Saving Whitman
I have often said that in “saving” Whitman, the academia have marginalized his larger intent. Reviewing the last 60 years of Whitman scholarship I feel both gratitude for the discoveries and research but a sense of loss regarding the very little emphasis on Whitman’s spiritual intentions. We have made him into a great poet at the expense of his ideas regarding spirituality. I understand Whitman to be an innovative poet who transformed the form and structure of poetry and a deeply spiritual person who intentionally projected a meaning and new dimension to religion and spirituality among many other things. He intentionally set out to write “no ordinary book” and appears to be answering the call of Ralph Waldo Emerson to become the Poet who writes about America’s virtues and vices in an American vernacular.
The poet C.K. Williams cited my research in his excellent book, On Whitman, writes that, “unlike Rilke, Frost, Yeats where the biographers come to feel, consciously or not, a bit negative, demeaning, subtly diminishing the stature of the poet, asking in so many words how this banal, indeed contemptibly pedestrian personality managed to bring forth evidences of artistic genius.
This is something that hasn’t happened to Whitman. Beginning with William O’Connor’s Good Gray Poet, which compared Whitman to Jesus, until long after his death, there are those who all but worship Whitman, and more than a few who write books about him, this prophet, this saint, who in his moral grandeur was Whitman the mortal-immortal, the new link to the metaphysical, the divine, not Whitman the poet.”
This is something that rarely happens to poets, Williams writes. Blake was self consciously a prophet, he even called his book prophesies. Whitman was more interested in being the “Everyman” or the “divine average” than being a prophet…although his great sense of self wanted to be recognized as the divine Poet, that Ralph Waldo Emerson hoped would emerge from America.

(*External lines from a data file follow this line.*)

Relaxed structures from a DFT study of an adlayer of iPr-amd on Al/Co-terminated CoAl(110)

They can include metastable forms and reference structures, such as a clean host or a free molecule. Learned potentials proposed many of the starting structures, and made any amorphous part.

A slab (Al56C8Co56H17N2), relaxed in rev-vdW-DF2 with the first 56 atoms held:
139
Lattice="13.9062 0 0 -4.6354 11.472 0 0 0 27.5" pbc="T T F"
Al 0 0 6
Al 6.953 0 6
Co 4.635 0.819 6
Co 11.589 0.819 6
Al 2.318 1.639 6
Al 9.271 1.639 6
Co 0 2.458 6
Co 6.953 2.458 6
Al 4.635 3.278 6
Al 11.589 3.278 6
Co 2.318 4.097 6
Co 9.271 4.097 6
Al 0 4.917 6
Al 6.953 4.917 6
Co -2.318 5.736 6
Co 4.635 5.736 6
Al 2.318 6.555 6
Al 9.271 6.555 6
Co 0 7.375 6
Co 6.953 7.375 6
Al -2.318 8.194 6
Al 4.635 8.194 6
Co 2.318 9.014 6
Co 9.271 9.014 6
Al 0 9.833 6
Al 6.953 9.833 6
Co -2.318 10.653 6
Co 4.635 10.653 6
Al 3.477 0 8.007
Al 10.43 0 8.007
Co 1.159 0.819 8.007
Co 8.112 0.819 8.007
Al 5.794 1.639 8.007
Al 12.747 1.639 8.007
Co 3.477 2.458 8.007
Co 10.43 2.458 8.007
Al 1.159 3.278 8.007
Al 8.112 3.278 8.007
Co -1.159 4.097 8.007
Co 5.794 4.097 8.007
Al 3.477 4.917 8.007
Al 10.43 4.917 8.007
Co 1.159 5.736 8.007
Co 8.112 5.736 8.007
Al -1.159 6.555 8.007
Al 5.794 6.555 8.007
Co 3.477 7.375 8.007
Co 10.43 7.375 8.007
Al 1.159 8.194 8.007
Al 8.112 8.194 8.007
Co -1.159 9.014 8.007
Co 5.794 9.014 8.007
Al -3.477 9.833 8.007
Al 3.477 9.833 8.007
Co 1.159 10.653 8.007
Co 8.112 10.653 8.007
Al 6.953 0 10.017
Co 4.633 0.822 9.994
Co 11.604 0.802 10.018
Al 2.322 1.645 10.025
Al 9.276 1.631 10.01
Co -0.002 2.449 10.032
Co 6.956 2.453 9.993
Al 4.646 3.279 10.006
Al 11.586 3.272 10.016
Co 2.334 4.109 9.97
Co 9.267 4.089 9.99
Al -0.001 4.927 10
Al 6.952 4.908 10.011
Co 4.638 5.737 9.985
Co 11.588 5.73 9.986
Al 9.267 6.544 9.994
Al 2.322 6.566 10.006
Co 0.004 7.38 9.988
Co 6.94 7.365 9.973
Al -2.315 8.188 10.013
Al 4.628 8.194 10.008
Co 2.315 9.02 9.995
Co 9.279 9.025 10.01
Al -0.004 9.838 10.01
Al 6.948 9.829 10.013
Co 4.635 10.649 9.997
Al 0.007 0.017 10.062
Co -2.348 10.67 10.054
Co 8.12 0.819 11.938
Co 10.423 2.443 11.934
Co 3.513 2.486 11.931
Co -1.159 4.115 11.924
Co 5.799 4.091 11.936
Co 8.111 5.713 11.93
Co 1.169 5.764 11.922
Co 10.416 7.325 11.913
Co 3.472 7.383 11.936
Co -1.149 9.019 11.93
Co 5.775 8.99 11.926
Co 1.153 10.651 11.94
Al 1.186 3.347 11.991
Al 8.086 8.139 12.007
Co 8.111 10.682 11.972
Al 3.486 0.007 12.102
Co 1.161 0.88 12.107
Al 5.808 1.632 12.133
Al 8.112 3.268 12.139
Al 3.493 4.942 12.109
Al 10.422 4.895 12.117
Al 5.789 6.539 12.126
Al -1.158 6.568 12.113
Al 1.16 8.203 12.141
Al 3.47 9.839 12.136
Al 5.795 11.463 12.126
Al -3.47 9.729 12.19
Al 12.715 1.661 12.276
N 9.243 10.388 13.607
N 0.098 1.353 13.809
C 0.736 0.108 13.92
H 7.869 8.98 14.24
H -1.095 3.874 14.268
H 1.344 4.122 14.493
H 2.397 2.702 14.686
C 8.588 9.652 14.749
H -2.289 10.454 14.801
H 2.557 0.738 14.934
H 10.171 8.162 14.891
C 0.24 2.3 14.985
H 7.072 11.19 15.013
C -2.818 11.402 14.971
H 11.974 2.548 15.124
C -1.016 3.156 15.111
C 1.486 3.188 15.063
C 9.517 8.743 15.56
C 7.75 10.576 15.627
H 0.259 1.627 15.856
H -0.966 3.748 16.038
H -3.236 11.371 15.993
H 1.659 3.476 16.112
H 8.9 8.029 16.128
H 8.377 11.247 16.235
H 10.14 9.289 16.28
H 7.14 9.977 16.319

A slab (Al56C8Co56H17N2), relaxed in rev-vdW-DF2 with the first 56 atoms held:
139
Lattice="13.9062 0 0 -4.6354 11.472 0 0 0 27.5" pbc="T T F"
Al 0 0 6
Al 6.953 0 6
Co 4.635 0.819 6
Co 11.589 0.819 6
Al 2.318 1.639 6
Al 9.271 1.639 6
Co 0 2.458 6
Co 6.953 2.458 6
Al 4.635 3.278 6
Al 11.589 3.278 6
Co 2.318 4.097 6
Co 9.271 4.097 6
Al 0 4.917 6
Al 6.953 4.917 6
Co -2.318 5.736 6
Co 4.635 5.736 6
Al 2.318 6.555 6
Al 9.271 6.555 6
Co 0 7.375 6
Co 6.953 7.375 6
Al -2.318 8.194 6
Al 4.635 8.194 6
Co 2.318 9.014 6
Co 9.271 9.014 6
Al 0 9.833 6
Al 6.953 9.833 6
Co -2.318 10.653 6
Co 4.635 10.653 6
Al 3.477 0 8.007
Al 10.43 0 8.007
Co 1.159 0.819 8.007
Co 8.112 0.819 8.007
Al 5.794 1.639 8.007
Al 12.747 1.639 8.007
Co 3.477 2.458 8.007
Co 10.43 2.458 8.007
Al 1.159 3.278 8.007
Al 8.112 3.278 8.007
Co -1.159 4.097 8.007
Co 5.794 4.097 8.007
Al 3.477 4.917 8.007
Al 10.43 4.917 8.007
Co 1.159 5.736 8.007
Co 8.112 5.736 8.007
Al -1.159 6.555 8.007
Al 5.794 6.555 8.007
Co 3.477 7.375 8.007
Co 10.43 7.375 8.007
Al 1.159 8.194 8.007
Al 8.112 8.194 8.007
Co -1.159 9.014 8.007
Co 5.794 9.014 8.007
Al -3.477 9.833 8.007
Al 3.477 9.833 8.007
Co 1.159 10.653 8.007
Co 8.112 10.653 8.007
Al -0.001 0 10.017
Co 4.649 0.8 10.017
Co 11.586 0.823 9.995
Al 2.323 1.633 10.012
Al 9.275 1.643 10.025
Co 6.951 2.448 10.026
Co 0.003 2.453 9.994
Al 4.631 3.272 10.016
Al 11.599 3.279 10.007
Co 2.316 4.09 9.994
Co 9.291 4.111 9.965
Al -0.001 4.908 10.012
Al 6.953 4.929 9.995
Co -2.316 5.737 9.988
Co 4.635 5.731 9.987
Al 2.316 6.544 9.996
Al 9.275 6.566 10.007
Co -0.013 7.364 9.973
Co 6.957 7.38 9.99
Al -2.325 8.194 10.008
Al 4.639 8.188 10.014
Co 2.326 9.025 10.011
Co 9.268 9.02 9.995
Al -0.005 9.827 10.013
Al 6.949 9.838 10.01
Co -2.319 10.649 9.997
Al 6.957 0.013 10.063
Co 4.605 10.671 10.054
Co 1.165 0.819 11.938
Co 3.47 2.449 11.94
Co 10.464 2.487 11.933
Co -1.156 4.091 11.938
Co 5.799 4.119 11.915
Co 1.162 5.712 11.931
Co 8.118 5.761 11.922
Co 3.465 7.33 11.913
Co 10.426 7.383 11.936
Co -1.179 8.989 11.926
Co 5.805 9.019 11.932
Co 8.104 10.651 11.94
Al 8.15 3.346 11.971
Al 1.135 8.137 12.007
Co 1.156 10.669 11.981
Al 10.435 0.007 12.107
Co 8.106 0.875 12.098
Al 12.759 1.632 12.134
Al 1.159 3.269 12.14
Al 3.479 4.896 12.136
Al 10.441 4.941 12.119
Al -1.162 6.538 12.125
Al 5.795 6.565 12.121
Al 8.113 8.202 12.142
Al -3.485 9.838 12.135
Al -1.162 11.462 12.125
Al 5.745 1.652 12.237
Al 3.488 9.742 12.194
N 2.297 10.4 13.623
N 7.035 1.363 13.761
C 7.663 0.138 13.959
H 6.752 3.377 14.046
H 1.062 8.851 14.196
H 9.284 2.908 14.503
C 7.122 2.541 14.692
C 1.704 9.574 14.739
H 9.5 0.767 14.925
H 3.419 8.231 14.874
H 4.603 10.489 14.894
H 0.066 10.972 15.035
C 4.103 11.459 15.015
C 8.474 2.991 15.247
H 5.102 2.118 15.397
H 8.392 4.055 15.519
C 2.693 8.723 15.541
C 0.769 10.374 15.635
C 6.086 2.39 15.804
H 8.316 0.028 16.035
H 8.765 2.434 16.148
H 2.129 7.933 16.06
H 5.989 3.35 16.334
H 3.239 9.295 16.303
H 0.185 9.687 16.267
H 1.325 11.046 16.303
H 6.392 1.63 16.539

A slab (Al56C8Co56H17N2), relaxed in rev-vdW-DF2 with the first 56 atoms held:
139
Lattice="13.9062 0 0 -4.6354 11.472 0 0 0 27.5" pbc="T T F"
Al 0 0 6
Al 6.953 0 6
Co 4.635 0.819 6
Co 11.589 0.819 6
Al 2.318 1.639 6
Al 9.271 1.639 6
Co 0 2.458 6
Co 6.953 2.458 6
Al 4.635 3.278 6
Al 11.589 3.278 6
Co 2.318 4.097 6
Co 9.271 4.097 6
Al 0 4.917 6
Al 6.953 4.917 6
Co -2.318 5.736 6
Co 4.635 5.736 6
Al 2.318 6.555 6
Al 9.271 6.555 6
Co 0 7.375 6
Co 6.953 7.375 6
Al -2.318 8.194 6
Al 4.635 8.194 6
Co 2.318 9.014 6
Co 9.271 9.014 6
Al 0 9.833 6
Al 6.953 9.833 6
Co -2.318 10.653 6
Co 4.635 10.653 6
Al 3.477 0 8.007
Al 10.43 0 8.007
Co 1.159 0.819 8.007
Co 8.112 0.819 8.007
Al 5.794 1.639 8.007
Al 12.747 1.639 8.007
Co 3.477 2.458 8.007
Co 10.43 2.458 8.007
Al 1.159 3.278 8.007
Al 8.112 3.278 8.007
Co -1.159 4.097 8.007
Co 5.794 4.097 8.007
Al 3.477 4.917 8.007
Al 10.43 4.917 8.007
Co 1.159 5.736 8.007
Co 8.112 5.736 8.007
Al -1.159 6.555 8.007
Al 5.794 6.555 8.007
Co 3.477 7.375 8.007
Co 10.43 7.375 8.007
Al 1.159 8.194 8.007
Al 8.112 8.194 8.007
Co -1.159 9.014 8.007
Co 5.794 9.014 8.007
Al -3.477 9.833 8.007
Al 3.477 9.833 8.007
Co 1.159 10.653 8.007
Co 8.112 10.653 8.007
Al 13.905 0 10.017
Co 4.649 0.8 10.017
Co 11.585 0.823 9.996
Al 2.322 1.632 10.012
Al 9.275 1.644 10.025
Co 6.951 2.449 10.026
Co 0.003 2.453 9.994
Al 4.631 3.272 10.016
Al 11.599 3.279 10.007
Co 2.315 4.09 9.994
Co 9.291 4.111 9.965
Al -0.001 4.908 10.012
Al 6.953 4.929 9.995
Co -2.316 5.737 9.988
Co 4.635 5.731 9.987
Al 2.316 6.544 9.996
Al 9.275 6.566 10.007
Co -0.013 7.364 9.973
Co 6.957 7.38 9.99
Al -2.325 8.194 10.008
Al 4.639 8.189 10.014
Co 2.326 9.025 10.011
Co 9.268 9.02 9.995
Al -0.005 9.827 10.013
Al 6.949 9.838 10.01
Co -2.319 10.649 9.997
Al 6.957 0.013 10.063
Co 4.605 10.671 10.054
Co 1.165 0.819 11.938
Co 3.468 2.449 11.939
Co 10.464 2.488 11.933
Co -1.156 4.091 11.938
Co 5.8 4.119 11.915
Co 1.162 5.712 11.931
Co 8.118 5.761 11.922
Co 3.466 7.33 11.912
Co 10.426 7.383 11.936
Co -1.179 8.989 11.926
Co 5.806 9.02 11.932
Co 8.103 10.651 11.94
Al 8.151 3.347 11.972
Al 1.135 8.137 12.008
Co 1.156 10.665 11.982
Al 10.435 0.008 12.108
Co 8.104 0.879 12.098
Al 12.759 1.632 12.134
Al 1.158 3.269 12.141
Al 3.479 4.896 12.136
Al 10.441 4.942 12.12
Al -1.162 6.538 12.125
Al 5.795 6.566 12.121
Al 8.113 8.202 12.142
Al -3.485 9.839 12.134
Al -1.163 11.461 12.125
Al 5.742 1.65 12.229
Al 3.491 9.743 12.193
N 2.304 10.401 13.624
N 7.024 1.364 13.756
C 7.66 0.144 13.96
H 6.717 3.375 14.036
H 1.095 8.831 14.196
H 9.248 2.938 14.517
C 7.09 2.543 14.687
C 1.724 9.565 14.74
H 9.486 0.798 14.927
H 3.463 8.252 14.876
H 4.613 10.516 14.898
C 8.735 0.007 15.018
H 0.061 10.932 15.034
C 8.431 3.01 15.255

Whitman saw himself as more than a poet and somewhat less than a saint or prophet. Like the Indian philosopher Jiddu Krishnamurti he believed that we had to find our own path toward freedom or spirit. Whitman writes:
Not I, not anyone else can travel that road for you,
You must travel it yourself…
Essentially, Leaves of Grass, was for Whitman a record of his vision and his meditation was the tool that sparked his vision. Unfortunately, academia has nearly wholly neglected the great spiritual insight that drove Whitman’s voice and integral insight.